Pad see ew has proper wok char, which matters more than it might sound. The broad rice noodles pick up a smoky edge from high heat, the Chinese broccoli is tender, and the sauce, soy-based with a touch of dark sweetness, coats everything without pooling at the bottom. This is not the gummy, under-seasoned pad see ew that shows up at restaurants afraid of wok heat. The kitchen at Basil Babe is not afraid of the wok.

Dumplings are worth ordering every visit. Pan-fried, with a crisp bottom and a filling that has ginger, garlic, and enough pork fat to stay juicy. An order of six costs around $10 and disappears faster than you expect.

Papaya salad brings heat, lime, fish sauce, and shredded green papaya together in the way it is supposed to be assembled: sharp, sour, and spicy enough to clear your sinuses. Ask for Thai-hot if you mean it.

The Cross Street Corridor

Cross Street on Ypsilanti's west side has been through a lot.
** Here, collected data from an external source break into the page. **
Simulation summary

| Crystal | Symmetry | Method | Remark | Result |
|---|---|---|---|---|
| TaRhSi | Pnma | HSE06 with spin–orbit coupling | - | undoped conductivity over relaxation time (300 K) 60 ×10¹⁸ per Ω m s; undoped conductivity over relaxation time (600 K) 62 ×10¹⁸ per Ω m s; undoped conductivity over relaxation time (900 K) 64 ×10¹⁸ per Ω m s |
| Ag2SnGeS4 | Pmn21 | r2SCAN with spin–orbit coupling | - | undoped conductivity over relaxation time (900 K) 0.00042 ×10¹⁸ per Ω m s |
| Zr3Pt4Sb4 | I-42m | r2SCAN with spin–orbit coupling | The undoped crystal's own electrons and holes change the coefficient by 10 μV/K or more up to 10¹⁸ per cm³ at 900 K, and the second set's often at heavier doping and lower temperature too. Those values hang on the gap, and on giving electrons and holes the same relaxation time. HSE06 gives these bands a gap of 1.31 eV | undoped conductivity over relaxation time (a, 600 K) 0.00014 ×10¹⁸ per Ω m s; undoped conductivity over relaxation time (a, 900 K) 0.011 ×10¹⁸ per Ω m s; undoped conductivity over relaxation time (c, 600 K) 0.00014 ×10¹⁸ per Ω m s; undoped conductivity over relaxation time (c, 900 K) 0.010 ×10¹⁸ per Ω m s |
| Cu2CdSnTe4 | I-42m | HSE06 with spin–orbit coupling | - | undoped conductivity over relaxation time (300 K) 7.1e-05 ×10¹⁸ per Ω m s; undoped conductivity over relaxation time (600 K) 0.030 ×10¹⁸ per Ω m s; undoped conductivity over relaxation time (900 K) 0.29 ×10¹⁸ per Ω m s |
| YAgMgTe3 | P21/m | HSE06 with spin–orbit coupling | - | undoped conductivity over relaxation time (600 K) 0.00078 ×10¹⁸ per Ω m s; undoped conductivity over relaxation time (900 K) 0.026 ×10¹⁸ per Ω m s |
| Ge8Se7S | P-1 | r2SCAN with spin–orbit coupling | The undoped crystal's own electrons and holes change the coefficient by 10 μV/K or more up to 10¹⁸ per cm³ at 900 K, and the second set's often at heavier doping and lower temperature too. Those values hang on the gap, and on giving electrons and holes the same relaxation time. r2SCAN usually makes a gap too narrow. HSE06 gives these bands a gap of 1.39 eV | undoped conductivity over relaxation time (best conducting, 600 K) 0.00054 ×10¹⁸ per Ω m s; undoped conductivity over relaxation time (best conducting, 900 K) 0.030 ×10¹⁸ per Ω m s; undoped conductivity over relaxation time (second, 600 K) 0.00017 ×10¹⁸ per Ω m s; undoped conductivity over relaxation time (second, 900 K) 0.013 ×10¹⁸ per Ω m s; undoped conductivity over relaxation time (third, 600 K) 0.00012 ×10¹⁸ per Ω m s; undoped conductivity over relaxation time (third, 900 K) 0.0088 ×10¹⁸ per Ω m s |
| Hg2BeTe3 | Cmc21 | r2SCAN with spin–orbit coupling | The undoped crystal's own electrons and holes change the coefficient by 10 μV/K or more up to 10¹⁸ per cm³ at 900 K, and the second set's often at heavier doping and lower temperature too. Those values hang on the gap, and on giving electrons and holes the same relaxation time. r2SCAN usually makes a gap too narrow. HSE06 gives these bands a gap of 0.93 eV | undoped conductivity over relaxation time (300 K) 7.8e-06 ×10¹⁸ per Ω m s; undoped conductivity over relaxation time (600 K) 0.0070 ×10¹⁸ per Ω m s; undoped conductivity over relaxation time (900 K) 0.086 ×10¹⁸ per Ω m s |
| Bi4Se5S | C2/m | HSE06 with spin–orbit coupling | - | undoped conductivity over relaxation time (third, 300 K) 0.21 ×10¹⁸ per Ω m s; undoped conductivity over relaxation time (third, 600 K) 0.80 ×10¹⁸ per Ω m s; undoped conductivity over relaxation time (third, 900 K) 1.6 ×10¹⁸ per Ω m s |
| Hg2CdS3 | Cc | HSE06 with spin–orbit coupling | - | undoped conductivity over relaxation time (best conducting, 600 K) 0.00061 ×10¹⁸ per Ω m s; undoped conductivity over relaxation time (best conducting, 900 K) 0.023 ×10¹⁸ per Ω m s; undoped conductivity over relaxation time (second, 600 K) 0.00060 ×10¹⁸ per Ω m s; undoped conductivity over relaxation time (second, 900 K) 0.022 ×10¹⁸ per Ω m s; undoped conductivity over relaxation time (third, 600 K) 0.00060 ×10¹⁸ per Ω m s; undoped conductivity over relaxation time (third, 900 K) 0.022 ×10¹⁸ per Ω m s |
| BaMgSnSb2 | Cmc21 | r2SCAN with spin–orbit coupling | The undoped crystal's own electrons and holes change the coefficient by 10 μV/K or more up to 10²¹ per cm³ at 300 K, up to 10²¹ at 600 K and up to 10²¹ at 900 K, and the second set's often at heavier doping and lower temperature too. Those values, of which some even have their sign reversed, hang on the overlap, and on giving electrons and holes the same relaxation time. r2SCAN can close a real gap. HSE06 gives these bands no gap | undoped conductivity over relaxation time (c, 300 K) 37 ×10¹⁸ per Ω m s; undoped conductivity over relaxation time (c, 600 K) 38 ×10¹⁸ per Ω m s; undoped conductivity over relaxation time (c, 900 K) 39 ×10¹⁸ per Ω m s |
| Ba2TeSe3 | Immm | r2SCAN with spin–orbit coupling | The undoped crystal's own electrons and holes change the coefficient by 10 μV/K or more up to 10²¹ per cm³ at 300 K, up to 10²¹ at 600 K and up to 10²¹ at 900 K, and the second set's often at heavier doping and lower temperature too. Those values, of which some even have their sign reversed, hang on the overlap, and on giving electrons and holes the same relaxation time. r2SCAN can close a real gap. HSE06 gives these bands no gap | undoped conductivity over relaxation time (a, 300 K) 56 ×10¹⁸ per Ω m s; undoped conductivity over relaxation time (a, 600 K) 55 ×10¹⁸ per Ω m s; undoped conductivity over relaxation time (a, 900 K) 54 ×10¹⁸ per Ω m s; undoped conductivity over relaxation time (b, 300 K) 720 ×10¹⁸ per Ω m s; undoped conductivity over relaxation time (b, 600 K) 740 ×10¹⁸ per Ω m s; undoped conductivity over relaxation time (b, 900 K) 740 ×10¹⁸ per Ω m s |
| pavonite (AgBi3S5) | - | r2SCAN with spin–orbit coupling | The undoped crystal's own electrons and holes change the coefficient by 10 μV/K or more up to 10¹⁹ per cm³ at 600 K and up to 10²⁰ at 900 K, and the second set's often at heavier doping and lower temperature too. Those values, of which some even have their sign reversed, hang on the gap, and on giving electrons and holes the same relaxation time. r2SCAN usually makes a gap too narrow. HSE06 gives these bands a gap of 0.64 eV | undoped conductivity over relaxation time (best conducting, 300 K) 0.0043 ×10¹⁸ per Ω m s; undoped conductivity over relaxation time (best conducting, 600 K) 0.34 ×10¹⁸ per Ω m s; undoped conductivity over relaxation time (best conducting, 900 K) 1.9 ×10¹⁸ per Ω m s; undoped conductivity over relaxation time (second, 300 K) 0.0019 ×10¹⁸ per Ω m s; undoped conductivity over relaxation time (second, 600 K) 0.15 ×10¹⁸ per Ω m s; undoped conductivity over relaxation time (second, 900 K) 0.91 ×10¹⁸ per Ω m s |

The empty storefront piece covered what happened when Wurst Bar went dark and what is coming to 705 West Cross. Basil Babe sits between the past and the future of this block. It opened before the turnover and kept its footing through it.

For a restaurant with Thai roots in a space classified as American on paper, Basil Babe does not try to split the difference. The food is Thai. The flavors are direct. The prices are fair. If you live in Ypsilanti and have been driving to Ann Arbor for Thai food, stop. This is closer and the wok char is better.


Basil Babe is at 701 W Cross St, Ypsilanti. Open for lunch and dinner. Cash and card accepted.